US, Europe Focus on Iran Nuclear Program at G-20
U.S. President Joe Biden will hold talks with European leaders over the Iran nuclear program Saturday afternoon, Rome time, on the sidelines of the G-20 summit in Italy, following Tehran’s announcement earlier this week that it is ready to resume negotiations before the end of November.
Biden, British Prime Minister Boris Johnson, French President Emmanuel Macron, and German Chancellor Angela Merkel will seek an agreement on the path to resume negotiations for a return to the 2015 Joint Comprehensive Plan of Action, also known as the Iran nuclear agreement. The so-called E3+1 format will focus on “shared concerns about the state of Iran’s nuclear program,” the White House said.
Former U.S. President Donald Trump withdrew the U.S. from the JCPOA deal in 2018. Biden has said the United States will rejoin once Tehran returns to full compliance with the agreement’s restrictions on nuclear weapons development.
The Saturday talks will be a “study in contrast with the previous administration, since Iran was one of the areas of most profound divergence between the previous administration and the Europeans,” national security adviser Jake Sullivan told reporters aboard Air Force One en route to Rome Thursday.
“Here you’ll see Chancellor Merkel, President Macron, Prime Minister Johnson, and President Biden all singing from the same song sheet on this issue,” he said.
However, in his first in-person meeting with these NATO allies, Biden will also have to placate lingering resentment over the chaotic August U.S. withdrawal from Afghanistan, which left them scrambling to get their troops and citizens out as the Taliban took over Kabul. Analysts say the allies are likely to press Biden for firm commitments of better coordination on Iran, which they did not believe was given on Afghanistan.
On Wednesday U.S. Secretary of State Antony Blinken said he had ordered a full-scale review of the Afghan withdrawal.

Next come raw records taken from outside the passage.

IrCo₃Ni₂ in P3̄m1 by PET-OMat-S (machine-learned potential) -> polycrystalline shear modulus in the Voigt-Reuss-Hill approximation 108.7 GPa, VRH Young's modulus 279.7 GPa, elastic tensor component C11 407.5 GPa, elastic tensor component C12 157.4 GPa, elastic tensor component C13 113.8 GPa, elastic tensor component C33 389.4 GPa
GePb2SiC3Sn in Pmm2 by MACE-MPA-0 (machine-learned potential) -> polycrystalline shear modulus in the Voigt-Reuss-Hill approximation 34.12 GPa, VRH Young's modulus 90.52 GPa, highest Γ-point phonon frequency of the simulation cell 577.9 cm⁻¹, E_mix (ref. GeSi₃C₃Sn and GePb₃C₃Sn, both Pmm2) 28.72 meV/atom, ν_VRH 0.327, polycrystalline longitudinal sound velocity 4.214 km/s
In6N5P in P3m1 by GFN1-xTB (tight binding) -> polycrystalline shear modulus in the Voigt-Reuss-Hill approximation 23.91 GPa, VRH Young's modulus 64.46 GPa, elastic tensor component C11 103.7 GPa, elastic tensor component C12 51.86 GPa, elastic tensor component C13 50.59 GPa, elastic tensor component C33 124.2 GPa
SnGe₃F₈ in C2 by PET-MAD-S 1.6 (machine-learned potential) -> polycrystalline shear modulus in the Voigt-Reuss-Hill approximation 6.67 GPa, VRH Young's modulus 17.32 GPa, highest Γ-point phonon frequency of the simulation cell 535.0 cm⁻¹, E_mix (ref. SnF₂ and GeF₂, both P41212) -7.193 meV/atom, ν_VRH 0.297, polycrystalline longitudinal sound velocity 2.389 km/s
Ga₄SbAs₃ in P4̄3m by PET-OMAD-S (machine-learned potential) -> polycrystalline shear modulus in the Voigt-Reuss-Hill approximation 35.58 GPa, VRH Young's modulus 89.15 GPa, E_mix (ref. GaSb and GaAs, both F4̄3m) 19.46 meV/atom
Ag2Cu2Al in R3m by MACE-MPA-0 (machine-learned potential) -> polycrystalline shear modulus in the Voigt-Reuss-Hill approximation 31.41 GPa, VRH Young's modulus 84.98 GPa, elastic tensor component C11 144.6 GPa, elastic tensor component C12 76.31 GPa, elastic tensor component C13 64.78 GPa, elastic tensor component C33 163.3 GPa
W2MoSi6 in C222 by SevenNet-l3i5 (machine-learned potential) -> polycrystalline shear modulus in the Voigt-Reuss-Hill approximation 76.33 GPa, VRH Young's modulus 204.2 GPa, ν_VRH 0.337, polycrystalline longitudinal sound velocity 6.024 km/s, polycrystalline transverse sound velocity 2.985 km/s, Debye temperature from elastic constants 417.7 K
SrCa₅SnGeO₂ in Amm2 by SevenNet-0 (machine-learned potential) -> polycrystalline shear modulus in the Voigt-Reuss-Hill approximation 30.20 GPa, VRH Young's modulus 76.14 GPa, highest Γ-point phonon frequency of the simulation cell 327.9 cm⁻¹, E_mix (ref. Sr₆SnGeO₂ and Ca₆SnGeO₂, both P4/mmm) 3.664 meV/atom, ν_VRH 0.261, polycrystalline longitudinal sound velocity 5.014 km/s
Mg₃ZnO₄ in P4̄3m by PET-MAD-S 1.6 (machine-learned potential) -> polycrystalline shear modulus in the Voigt-Reuss-Hill approximation 48.41 GPa, VRH Young's modulus 129.1 GPa, E_mix (ref. ZnO and MgO, both F4̄3m) -5.561 meV/atom
Hg₃Zn₃Se₃TeS₂ in P31m by Stillinger-Weber (force field) -> polycrystalline shear modulus in the Voigt-Reuss-Hill approximation 25.29 GPa, VRH Young's modulus 67.21 GPa, highest Γ-point phonon frequency of the simulation cell 419.1 cm⁻¹, E_mix (ref. HgZnSeTe and HgZnSeS, both P3m1) -5.420 meV/atom, ν_VRH 0.329, polycrystalline longitudinal sound velocity 3.836 km/s
Si₂SeS₃ in C2 by SevenNet-l3i5+D3(BJ) (machine-learned potential) -> polycrystalline shear modulus in the Voigt-Reuss-Hill approximation 18.69 GPa, VRH Young's modulus 45.87 GPa, highest Γ-point phonon frequency of the simulation cell 513.6 cm⁻¹, E_mix (ref. SiS₂ and SiSe₂, both I4̄2d) 5.303 meV/atom, ν_VRH 0.227, polycrystalline longitudinal sound velocity 4.286 km/s
rock-salt sodium hydride by PBE -> polycrystalline shear modulus in the Voigt-Reuss-Hill approximation 19.61 GPa, VRH Young's modulus 46.09 GPa, elastic tensor component C11 44.76 GPa, elastic tensor component C12 13.07 GPa, elastic tensor component C44 22.62 GPa, ν_VRH 0.175
Al4AsP2Sb in Amm2 by PET-MAD-S 1.6 (machine-learned potential) -> polycrystalline shear modulus in the Voigt-Reuss-Hill approximation 38.38 GPa, VRH Young's modulus 96.68 GPa, highest Γ-point phonon frequency of the simulation cell 408.2 cm⁻¹, E_mix (ref. Al₄As₃Sb and Al₄P₃Sb, both Amm2) -0.270 meV/atom, ν_VRH 0.260, theoretical Vickers hardness (Hv, empirical model) 5.795 GPa
Ca₂SeS in P4/mmm by vdW-DF-cx -> polycrystalline shear modulus in the Voigt-Reuss-Hill approximation 38.76 GPa, VRH Young's modulus 94.47 GPa, ν_VRH 0.219, polycrystalline longitudinal sound velocity 5.738 km/s, polycrystalline transverse sound velocity 3.443 km/s, Debye temperature from elastic constants 391.6 K
Rb2KAuO in P4/mmm by PBEsol -> polycrystalline shear modulus in the Voigt-Reuss-Hill approximation 11.10 GPa, VRH Young's modulus 28.04 GPa, highest Γ-point phonon frequency of the simulation cell 241.5 cm⁻¹, ν_VRH 0.264, polycrystalline longitudinal sound velocity 2.763 km/s, polycrystalline transverse sound velocity 1.565 km/s
CoAgAl₂ in P4/mmm by PET-OMat-S (machine-learned potential) -> polycrystalline shear modulus in the Voigt-Reuss-Hill approximation 50.26 GPa, VRH Young's modulus 131.7 GPa, elastic tensor component C11 188.3 GPa, elastic tensor component C12 92.01 GPa, elastic tensor component C13 95.51 GPa, elastic tensor component C33 124.2 GPa
PtPdGeSi in Pmn21 by PET-MAD-S 1.6 (machine-learned potential) -> polycrystalline shear modulus in the Voigt-Reuss-Hill approximation 58.41 GPa, VRH Young's modulus 154.6 GPa
Al3Ga3P2As3Sb in Cm by PET-MAD-S 1.6 (machine-learned potential) -> polycrystalline shear modulus in the Voigt-Reuss-Hill approximation 40.67 GPa, VRH Young's modulus 101.7 GPa, highest Γ-point phonon frequency of the simulation cell 392.2 cm⁻¹, E_mix (ref. Ga₆P₂As₃Sb and Al₆P₂As₃Sb, both Cm) -5.703 meV/atom, ν_VRH 0.250, theoretical Vickers hardness (Hv, empirical model) 6.142 GPa
Ca6SnGeO2 in Fm-3m by TPSS (remark: doubtful) -> polycrystalline shear modulus in the Voigt-Reuss-Hill approximation 48.04 GPa, VRH Young's modulus 112.9 GPa, ν_VRH 0.175, polycrystalline longitudinal sound velocity 5.890 km/s, polycrystalline transverse sound velocity 3.695 km/s, Debye temperature from elastic constants 433.1 K
Hf₄WC₅ in Immm by PET-MAD-S 1.6 (machine-learned potential) -> polycrystalline shear modulus in the Voigt-Reuss-Hill approximation 166.5 GPa, VRH Young's modulus 407.6 GPa, highest Γ-point phonon frequency of the simulation cell 644.0 cm⁻¹
Al3Sc4N7 in C2/m by PET-OMAD-S (machine-learned potential) -> polycrystalline shear modulus in the Voigt-Reuss-Hill approximation 153.6 GPa, VRH Young's modulus 373.5 GPa, highest Γ-point phonon frequency of the simulation cell 713.8 cm⁻¹
LiZn₅ in P6̄2m by PET-MAD-S 1.6 (machine-learned potential) -> polycrystalline shear modulus in the Voigt-Reuss-Hill approximation 42.11 GPa, VRH Young's modulus 104.7 GPa, highest Γ-point phonon frequency of the simulation cell 414.3 cm⁻¹, ν_VRH 0.243, polycrystalline longitudinal sound velocity 4.304 km/s, polycrystalline transverse sound velocity 2.508 km/s
Ti₇Nb₃Si₆ in P6̄2m by SevenNet-0 (machine-learned potential) -> polycrystalline shear modulus in the Voigt-Reuss-Hill approximation 53.41 GPa, VRH Young's modulus 142.9 GPa, elastic tensor component C11 257.7 GPa, elastic tensor component C12 126.9 GPa, elastic tensor component C13 95.74 GPa, elastic tensor component C33 190.9 GPa
HfZr2CN2 in Immm by PET-MAD-S 1.6 (machine-learned potential) -> polycrystalline shear modulus in the Voigt-Reuss-Hill approximation 152.4 GPa, VRH Young's modulus 366.4 GPa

VOA asked Principal Deputy Press Secretary Karine Jean-Pierre aboard Air Force One en route to Rome, Thursday, whether the announcement Afghanistan review was timed ahead of Biden’s G-20 trip.
“I wouldn’t connect the two,” she said. “I don’t have much more to share about that.”

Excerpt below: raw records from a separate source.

DFT results

wurtzite CdS, (0001) biaxial strain, ε = -2.4% by LDA -> energy relative to the unstrained cell 8.844 meV/atom, mean in-plane stress, positive in tension -2.442 GPa
PbPTe3, sheet by PET-OMAD-S (machine-learned potential) -> mean in-plane Young's modulus of the sheet 13.64 N/m
MgOSSr (R3m), under an applied pressure of 12 GPa by PBE (remark: doubtful) -> mean electron effective mass 0.36 m_e
W4MoN5 (P-6m2), -0.8% biaxial strain in the (0001) plane by PBEsol -> strain normal to the (0001) plane 0.581 %
GaHgSSe (R3m), lattice parameters set to InGaSSe values by r2SCAN+D3(BJ) -> mean distance to the nearest neighbour 2.505 Å, mean distance from the Hg site to its 4 nearest neighbours 2.603 Å
TiO2(B) (C2/m) by PBE -> calculated smallest direct gap 3.027 eV; vs experimental value: TiO2 (anatase, I41/amd): smallest direct gap = 3.5 eV
Ba2LaMnO5 (P21) by PBE+U -> largest spin moment on one atom 3.760 μB
AlCNZr (P4/mmm), +1.5% biaxial strain parallel to (001), zero out-of-plane strain by PBEsol -> density of states within about 0.2 eV of the Fermi level 0.250 states/eV per atom, energy relative to the unstrained cell 8.771 meV/atom, mean in-plane stress, positive in tension 8.366 GPa
MoSTe (R3m), +3% biaxial strain in the (0001) plane, other dimensions held by r2SCAN -> calculated smallest direct gap 1.273 eV
CFKO3Sr (P-6m2), lattice parameters set to KCaCO3F values by PBE (remark: doubtful) -> hole mass (harmonic mean over directions) 1.793 m_e
Co5IrMoTa (Amm2), (001) biaxial strain, ε = +3% by PBEsol -> net magnetic moment 0.23 μB/atom
CdZn6O7 (C2/m) by LDA -> formation energy -1.77 eV/atom
InAlAsP (Pmm2) by rSCAN -> calculated band gap 1.48 eV
cubic Ag2O (Pn-3m) by PET-OMat-S (machine-learned potential) (remark: without LO-TO splitting) -> highest zone-center phonon frequency 515 cm-1; vs experimental value: highest zone-centre phonon = 540 cm⁻¹ (powder, 300 K, far-infrared absorption)
anduoite (As2Ru) by PBE -> elastic Debye temperature 460.6 K
C3GeSn4 (Amm2) by PET-OMAD-S (machine-learned potential) -> formation energy 0.77 eV/atom
Ruddlesden–Popper Li2Nb2O7Sr (I4/mmm), uniaxial strain ∥ [001]: +1.5% by HSE06@PBE -> calculated band gap 3.48 eV
cotunnite-type H2Sr (Pnma), -3.6% biaxial strain parallel to (001), zero out-of-plane strain by PBE (remark: without LO-TO splitting) -> highest zone-center phonon frequency 1102 cm-1
Al4GaP5 (I-4) by AM05 (remark: doubtful) -> mean electron effective mass 0.33 m_e
N3Nb2Si (P-3m1) by PET-OMat-S (machine-learned potential) -> formation energy -0.68 eV/atom
Cu2ClI (P3m1) by PBEsol -> hole mass (harmonic mean over directions) 0.437 m_e
N5Ta3Ti2 (R-3m), under an applied pressure of 20 GPa by r2SCAN -> density of states within about 0.2 eV of the Fermi level 0.406 states/eV per atom
Hf3Ni2Si3 (Cmcm), (001) biaxial strain, ε = +1.5% by PBE+SOC -> density of states within about 0.4 eV of the Fermi level 0.473 states/eV per atom
MnS (R-3m), (0001) biaxial strain, ε = +1.2% by LDA -> mean electron effective mass 0.78 m_e
AlGa4P5 (I-4m2) by PBE -> bulk modulus 78 GPa
α-AlC2Ti3 by r2SCAN -> lattice constant a 3.072 Å, lattice constant c 18.63 Å, density 4.244 g/cm³, mean distance to the nearest neighbour 2.232 Å; vs experimental value: a = 3.07, c = 18.58 Å (polycrystal), density = 4.2 g/cm³ (312 MAX phase)
wurtzite GaN (P63mc) by LDA -> volume 11.2 Å³/atom; vs experimental value: volume = 11.52 Å³/atom (diffraction)
half-Heusler FeSbTa by PBEsol -> lowest optical phonon at the zone centre (negative if imaginary) 184.2 cm⁻¹, mean electronic relative permittivity 20.99, long-wavelength refractive index (mean over directions) 4.581, birefringence (extraordinary less ordinary index) 0.000
CdHg2Zn2S5 (Imm2), +1.5% biaxial strain in the (010) plane by PET-MAD-S 1.6 (machine-learned potential) -> energy relative to the unstrained cell 3.061 meV/atom, mean in-plane stress, positive in tension 1.406 GPa
Co2Ge2Th (P4/nmm) by SevenNet-0 (machine-learned potential) -> formation energy -0.65 eV/atom
F6GePt (R-3m) by PBE -> volume 17.8 Å³/atom
monoclinic AlGaO3 (C2/m), (001) biaxial strain, ε = +0.75% by PBEsol (remark: doubtful) -> mean in-plane stress, positive in tension 2.865 GPa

On Friday, ahead of the G-20, the U.S. Treasury Department announced new sanctions against two senior members of Iran’s Revolutionary Guard Corps and two affiliated companies for supplying lethal drones and related material to insurgent groups in Iraq, Lebanon, Yemen and Ethiopia.
With these sanctions Biden is signaling that his administration still has leverage and tools to pressure Tehran, said Sanam Vakil, deputy head of the Middle East and North Africa Program at Chatham House.
“Iran’s sponsorship of regional instability continues to be on Biden’s radar,” she said.
Iran swiftly called the penalties “completely contradictory behavior.”
“A government that talks about an intention of returning to the nuclear deal but continues Trump’s policy of sanctions is sending the message that it really is not reliable,” Iran’s Foreign Ministry spokesman Saeed Khatibzadeh said in remarks published on the ministry’s website.
“Iran is upset but its options to hit back are limited,” said Alex Vatanka, director of the Iran program at the Middle East Institute, who predicts that the sanctions will not stop Iran from returning to the negotiation table.
“It can refuse to return to the talks in Vienna but then it will increase the chances that Washington can better mobilize the international opinion against Iran as the main spoiler that is preventing a breakthrough in the nuclear talks.”
Analysts say Tehran is trying to avoid a scenario where the U.S. and Europe convince Russia and China that Iran’s nuclear program is too close to possible weaponization.
“It’s likely Iran will return in part because Europeans – whom Iran sees as weaker than U.S. – and Russia with whom Iran does various deals, want Iran back,” said James Jeffrey, chair of the Wilson Center’s Middle East Program.
The United States and Israel have warned that they are exploring a Plan B if Tehran does not return in good faith to salvage JCPOA.
“Time is running short,” Blinken said at a joint press conference with Israeli Foreign Minister Yair Lapid in Washington earlier this month. “We are prepared to turn to other options if Iran doesn’t change course, and these consultations with our allies and partners are part of it.”
However, analysts say the Biden administration is unlikely to use military options nor would it greenlight the Israelis to strike. Jeffrey said the U.S. is more likely to rely on a combination of new sanctions and tougher position on Iran’s aggression in the region, alongside strategic ambiguity on military response should the talks fail.
While the Iranians do not think the Biden team has a serious military Plan B, Tehran cannot allow the nuclear stalemate to go on forever, Vatanka said.
“One way or another, both sides – the US and Iran – need to put the brakes on this cycle of escalation,” he said.